Notation:
$x$: prompt (includes few shot examples)
$z$: cot part of completion
$y$: answer part of completion
$c = (y,z)$: completion, cot + answer together
$s(y, c)$: indicator of correctness of answer included in completion $c$
$p()$: original model
$p_{new}()$ probability under new model after gradient update
Here is one algorithm, using importance weighting:
1. we sample many completions $c_i\sim p$ from our original model
2. we evaluete $\log p(c_i\vert x)$
3. We update the model to obtain $p_{new}$
4. We evaluate $\log p_{new}(c_i\vert x)$ for each of our original samples.

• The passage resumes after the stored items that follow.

Computed values

crystal; space group; case; method; remark; result
Fe2Co5Ge; Pbam, orthorhombic; -; DFT-PBEsol; -; lowest q = 0 optical phonon frequency ν_opt (minus sign if imaginary) 66.46 cm-1
BaAgInP2; C2/m, monoclinic; v_Ba^{×} defect, 30-atom cell, chemical potentials of the pure elements; DFT-r2SCAN; -; formation energy E_f 4.14 eV
TaTi3Pt2Al6; P3m1; -; PBEsol+DMFT; -; "largest persistent d-electron local moment in the paramagnet 0.500 Bohr magnetons; largest instantaneous d-shell moment m_inst 1.702 Bohr magnetons; mass enhancement m*/m 1.255"
(10-10) In2AlAs3 surface; P-3m1, trigonal; thickness t = 16.9 Å; DFT (LDA); doubtful: it includes the strain energy of another functional's geometry; surface energy γ 0.84 J/m2
Sr2Ba3CaN2Sb2; Fmmm, orthorhombic; -; PET-OMat-S (machine-learned potential); -; bulk elastic modulus 41 GPa
Hf6NbC4N3; Cm, monoclinic; N_C^{×} defect (site 1 of 4), 42-atom simulation cell; DFT-r2SCAN; -; mean density of states in a window of roughly ±0.4 eV centred on EF 0.206 states/eV per atom
BaZrWN4; P21/m, monoclinic; -; DFT-r2SCAN; -; atomic volume 17.1 A^3/atom
Zr3PdZn2; P4/mmm, tetragonal; Zr_Zn^{×} defect, 24-atom cell, chemical potentials of the pure elements; DFT-PBEsol; -; formation energy E_f 0.83 eV
(110) CdZnS2 surface; Pmn21, orthorhombic; thickness t = 6.8 Å; DFT-HSE06; -; ionization potential 6.61 eV
Fe8N; -; (101) film, thickness t ≈ 8 Å; BLYP; -; net magnetization 2.05 μB per atom
(010) Y3Au2Ge4 surface; C2/m, monoclinic; thickness t = 8.7 Å; DFT-r2SCAN; -; vacuum work function 3.72 eV
(010) CaLa2Ni4Ga2 surface; C2/m, monoclinic; thickness t = 8.3 Å; DFT-HSE06; -; mean density of states in a window of roughly ±0.2 eV centred on EF 0.562 states/eV per atom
rVV10 predicts that C6H4N2S4 in P21/c has a threshold energy for strong absorption (10 per micrometer) of 0.372 eV, a reflectance (589 nm) of 20.62 %, a refractive index at 589 nm of 1.609, a k at 589 nm of 1.141, a refractive index at 193 nm of 1.487 and a k at 193 nm of 0.492.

{"formula": "the reaction CH3CHC(O)CHCHCHC* → CH2CHC(O)CHCHCHC* + H* on Rh(111)", "xc": "harmonic transition-state theory on RPBE//rev-vdW-DF2", "log₁₀ of the forward rate constant kf (s⁻¹) at 200 °C": 5.1, "log₁₀ of the forward rate constant kf (s⁻¹) at 300 °C": 6.3, "log₁₀ of the forward rate constant kf (s⁻¹) at 400 °C": 7.2, "log10 of the reverse rate constant in s⁻¹ at 300 °C, per site at unit coverages": 6.9}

5. We estimate the difference in correctness using the following formula:
\begin{align}
&\mathbb{E}_{c\sim p_{new}(c\vert x)} s(y, c) - \mathbb{E}_{c\sim p(c\vert x)} s(y, c) = \\
&\mathbb{E}_{c\sim p(c\vert x)} \frac{p_{new}(c)}{p(c)}s(y, c) - \mathbb{E}_{c\sim p(c\vert x)} s(y, c) =\\
&\mathbb{E}_{c\sim p(c\vert x)} \left( \frac{p_{new}(c\vert x)}{p(c\vert x)} - 1\right)s(y, c) \approx \\
&\frac{1}{N} \sum_{i=1}^N \left( \frac{p_{new}(c_i\vert x)}{p(c_i\vert x)} - 1\right)s(y, c_i)
\end{align}
If $s$ returns a $0$ when the answer is incorrect, the estimator may have a very high variance, as it ignores all the unsuccessful prompts. So it's perhaps better for $s$ to be $-1$ when things are incorrect, and then transform the result back to a probability of correctness.
In theory, you should be able to calculate $\log p$ and $\log p_{new}$ of any string, because this log probability is used in the gradient descent part. to extract $p(c\vert x)$ one can do $\log p(x, c) - \log p(x)$.